The goal of statistical data analysis is to understand a complex, real-world phenomenon from partial and uncertain observations. The uncertainty in the data results in uncertainty in the knowledge we get about the phenomenon. A major goal of the theory is to quantify this uncertainty.
It is important to make the distinction between the mathematical theory underlying statistical data analysis, and the decisions made after conducting an analysis. The former is perfectly rigorous; perhaps surprisingly, mathematicians were able to build an exact mathematical framework to deal with uncertainty. Nevertheless, there is a subjective part in the way statistical analysis yields actual human decisions. Understanding the risk and the uncertainty behind statistical results is critical in the decision-making process.
In this chapter, we will see the basic notions, principles, and theories behind statistical data analysis, covering in particular how to make decisions with a quantified risk. Of course, we will always show how to implement these methods with Python.

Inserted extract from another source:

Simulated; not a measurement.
{"formula": "SrTiO3", "space_group": "I4/mcm", "property": "shifts of the vibrations at Γ with pressure", "method": {"name": "harmonic modes at Γ, from force constants by perturbation theory in r²SCAN, in cells with 2% less and more volume, with the shape and atoms relaxed", "program": "The DFT code, with our own scripts for the modes and their slopes", "known_error": "In our tests on 14 insulators without moments, half of 62 measured slopes, all under 10 cm⁻¹ per GPa, were met within 0.4, and nine in ten within 1.1."}, "notes": ["A Grüneisen parameter is −d ln ν/d ln V, and a slope is that times the frequency over the bulk modulus, both at zero pressure and 0 K.", "A line whose frequency is imaginary or zero is given no shift.", "Under 50 cm⁻¹ neither a Grüneisen parameter nor a slope counts as a value, since a small error in the forces can change them much.", "In our tests, two codes' Grüneisen parameters differed by up to 0.15 for lines above 170 cm⁻¹, and mostly by up to 0.4 for those from 90 to 150, and none under 90 was compared. For a line near 90 cm⁻¹ that pressure softens fast, they were −5.9 and −4.4.", "Polar modes are taken at their transverse frequencies.", "A negative frequency is an imaginary one.", "The remaining notes are on the crystal's structure and ground state.", "The gap in r²SCAN is typically 20 to 30% too narrow, by our tests."], "caution": "Some of these results are doubtful; see the notes after them.", "values": {"highest_mode_slope_cm-1_per_GPa": null, "highest_mode_gruneisen_parameter": null, "least_gruneisen_parameter_of_modes_from_50_cm-1": null, "modes": [{"frequency_cm-1": -88, "symmetry": "Eu", "allowed_in": "infrared", "gruneisen_parameter": null, "slope_cm-1_per_GPa": null, "kinetic_energy_and_motion": "O 65%, Ti 32%; stretches Ti–O"}, {"frequency_cm-1": -87, "symmetry": "A2u", "allowed_in": "infrared", "gruneisen_parameter": null, "slope_cm-1_per_GPa": null, "kinetic_energy_and_motion": "O 63%, Ti 34%; stretches Ti–O"}, {"frequency_cm-1": 26, "symmetry": "Eg", "allowed_in": "Raman", "gruneisen_parameter": null, "slope_cm-1_per_GPa": null, "kinetic_energy_and_motion": "O 100%"}, {"frequency_cm-1": 88, "symmetry": "A1g", "allowed_in": "Raman", "gruneisen_parameter": null, "slope_cm-1_per_GPa": null, "kinetic_energy_and_motion": "O 100%"}, {"frequency_cm-1": 139, "symmetry": "Eg", "allowed_in": "Raman", "gruneisen_parameter": null, "slope_cm-1_per_GPa": null, "kinetic_energy_and_motion": "Sr 99%"}, {"frequency_cm-1": 142, "symmetry": "B2g", "allowed_in": "Raman", "gruneisen_parameter": null, "slope_cm-1_per_GPa": null, "kinetic_energy_and_motion": "Sr 100%"}, {"frequency_cm-1": 163, "symmetry": "Eu", "allowed_in": "infrared", "gruneisen_parameter": null, "slope_cm-1_per_GPa": null, "kinetic_energy_and_motion": "Sr 49%, Ti 42%"}, {"frequency_cm-1": 167, "symmetry": "A2u", "allowed_in": "infrared", "gruneisen_parameter": null, "slope_cm-1_per_GPa": null, "kinetic_energy_and_motion": "Sr 50%, Ti 39%"}, {"frequency_cm-1": 256, "symmetry": "Eu", "allowed_in": "infrared", "gruneisen_parameter": null, "slope_cm-1_per_GPa": null, "kinetic_energy_and_motion": "O 100%"}, {"frequency_cm-1": 261, "symmetry": "B1u", "allowed_in": "neither Raman nor infrared", "gruneisen_parameter": null, "slope_cm-1_per_GPa": null, "kinetic_energy_and_motion": "O 100%"}, {"frequency_cm-1": 432, "symmetry": "A1u", "allowed_in": "neither Raman nor infrared", "gruneisen_parameter": null, "slope_cm-1_per_GPa": null, "kinetic_energy_and_motion": "Ti 100%"}, {"frequency_cm-1": 433, "symmetry": "Eu", "allowed_in": "infrared", "gruneisen_parameter": null, "slope_cm-1_per_GPa": null, "kinetic_energy_and_motion": "Ti 100%"}, {"frequency_cm-1": 444, "symmetry": "B2g", "allowed_in": "Raman", "gruneisen_parameter": null, "slope_cm-1_per_GPa": null, "kinetic_energy_and_motion": "O 100%"}, {"frequency_cm-1": 445, "symmetry": "Eg", "allowed_in": "Raman", "gruneisen_parameter": null, "slope_cm-1_per_GPa": null, "kinetic_energy_and_motion": "O 100%"}, {"frequency_cm-1": 470, "symmetry": "A2g", "allowed_in": "neither Raman nor infrared", "gruneisen_parameter": null, "slope_cm-1_per_GPa": null, "kinetic_energy_and_motion": "O 100%; stretches Ti–O"}, {"frequency_cm-1": 474, "symmetry": "B1g", "allowed_in": "Raman", "gruneisen_parameter": null, "slope_cm-1_per_GPa": null, "kinetic_energy_and_motion": "O 100%; stretches Ti–O"}, {"frequency_cm-1": 531, "symmetry": "Eu", "allowed_in": "infrared", "gruneisen_parameter": null, "slope_cm-1_per_GPa": null, "kinetic_energy_and_motion": "O 100%; stretches Ti–O"}, {"frequency_cm-1": 533, "symmetry": "A2u", "allowed_in": "infrared", "gruneisen_parameter": null, "slope_cm-1_per_GPa": null, "kinetic_energy_and_motion": "O 100%; stretches Ti–O"}, {"frequency_cm-1": 835, "symmetry": "A2g", "allowed_in": "neither Raman nor infrared", "gruneisen_parameter": null, "slope_cm-1_per_GPa": null, "kinetic_energy_and_motion": "O 100%; stretches Ti–O"}], "bulk_modulus_GPa": 186, "percent_change_of_axes_for_1_percent_of_volume": {"a": 0.35, "c": 0.3}}, "measured": ["The measured highest infrared-active phonon that isn't an LO mode is 546 cm⁻¹, at room temperature, by infrared reflectivity, on a bulk crystal, for the crystal whose published structure has space group Pm-3m (Xu et al., Nature Communications, 2024).", "A measured frequency includes anharmonicity, which a harmonic one leaves out, and a mode that the measurement doesn't see can lie higher.", "Measured on SrTiO3 (perovskite, Pm-3m): bulk modulus 174 GPa (isotropic aggregate).", "Measured on SrTiO3 (Pm-3m): bulk modulus 179 GPa.", "Measured on SrTiO3 (cubic perovskite, Pm-3m): bulk modulus 177 GPa (resonant ultrasound spectroscopy)."], "structure": {"cell": {"a": 5.518, "c": 7.827}, "sites": [["Sr", "4b", 0, 0.5, 0.25], ["Ti", "4c", 0, 0, 0], ["O", "4a", 0, 0, 0.25], ["O", "8h", 0.2333, 0.7333, 0]], "relaxed_in": "r²SCAN", "starting_structure": "a calculated one from the Open Quantum Materials Database"}, "ground_state": {"method": "r²SCAN", "program": "dft", "energy_above_hull_meV_per_atom": 0, "magnetic_order": "none"}, "notes_on_the_results": {"notes": ["An imaginary frequency means that in r²SCAN the crystal would distort along that vibration. Moving the atoms along the vibration at 88i cm⁻¹ would lower the space group to Ima2 or Fmm2, or further, depending on how its components are combined.", "No shift counts as a value, since the structure is unstable as calculated.", "Its harmonic spectrum, by frozen waves, has a mode of 87i cm⁻¹ at Γ, so the crystal may distort at 0 K, and all of this is for the undistorted structure.", "The remaining notes are on the crystal's structure and ground state.", "The crystal's relaxation began in space group Cmcm with 20 atoms in the primitive cell, and ended within 0.03 Å of the higher symmetry of space group I4/mcm."]}, "run_times": {"this_property": ["r²SCAN relaxation in a fixed cell, 5 runs (10 atoms, 7×7×7 k-mesh): from 6 s (1 step) to 13 s (3 steps) on 4 vCPUs (AMD EPYC), summing to 46 s.", "r²SCAN DFPT Γ-point phonons with their ground state, 3 runs (10 atoms, 5×5×5 k-mesh): 11 to 17 s each on 16 vCPUs (AMD EPYC), summing to 42 s.", "Together these used 14 vCPU-minutes."]}}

There are many terms that need introduction before we get started with the recipes. These notions allow us to classify statistical techniques within multiple dimensions.
Exploratory methods allow us to get a preliminary look at a dataset through basic statistical aggregates and interactive visualization. We covered these basic methods in the first chapter of this book and in the prequel book IPython for Interactive Computing and Data Visualization, Second Edition, Packt Publishing. The first recipe of this chapter, Exploring a dataset with pandas and matplotlib, shows another example.
Statistical inference consists of getting information about an unknown process through partial and uncertain observations. In particular, estimation entails obtaining approximate quantities for the mathematical variables describing this process. Three recipes in this chapter deal with statistical inference:
- The Fitting a probability distribution to data with the maximum likelihood method recipe
- The Estimating a probability distribution nonparametrically with a kernel density estimation recipe
- The Fitting a Bayesian model by sampling from a posterior distribution with a Markov chain Monte Carlo method recipe
Decision theory allows us to make decisions about an unknown process from random observations, with a controlled risk. The following two recipes show how to make statistical decisions:
- The Getting started with statistical hypothesis testing – a simple z-test recipe
- The Estimating the correlation between two variables with a contingency table and a chi-squared test recipe
Prediction consists of learning from data, that is, predicting the outcomes of a random process based on a limited number of observations. This is the topic of the next chapter, Chapter 8, Machine Learning.
In most cases, you can consider two dimensions in your data:
- Observations (or samples, for machine learning people)
- Variables (or features)
Typically, observations are independent realizations of the same random process. Each observation is made of one or several variables. Most of the time, variables are either numbers, or elements belonging to a finite set (that is, taking a finite number of values). The first step in an analysis is to understand what your observations and variables are.
Your problem is univariate if you have one variable. It is bivariate if you have two variables and multivariate if you have at least two variables. Univariate methods are typically simpler. That being said, univariate methods may be used on multivariate data, using one dimension at a time. Although interactions between variables cannot be explored in that case, it is often an interesting first approach.
There are at least two different ways of considering uncertainty, resulting in two different classes of methods for inference, decision, and other statistical questions. These are called frequentist and Bayesian methods. Some people prefer frequentist methods, while others prefer Bayesian methods.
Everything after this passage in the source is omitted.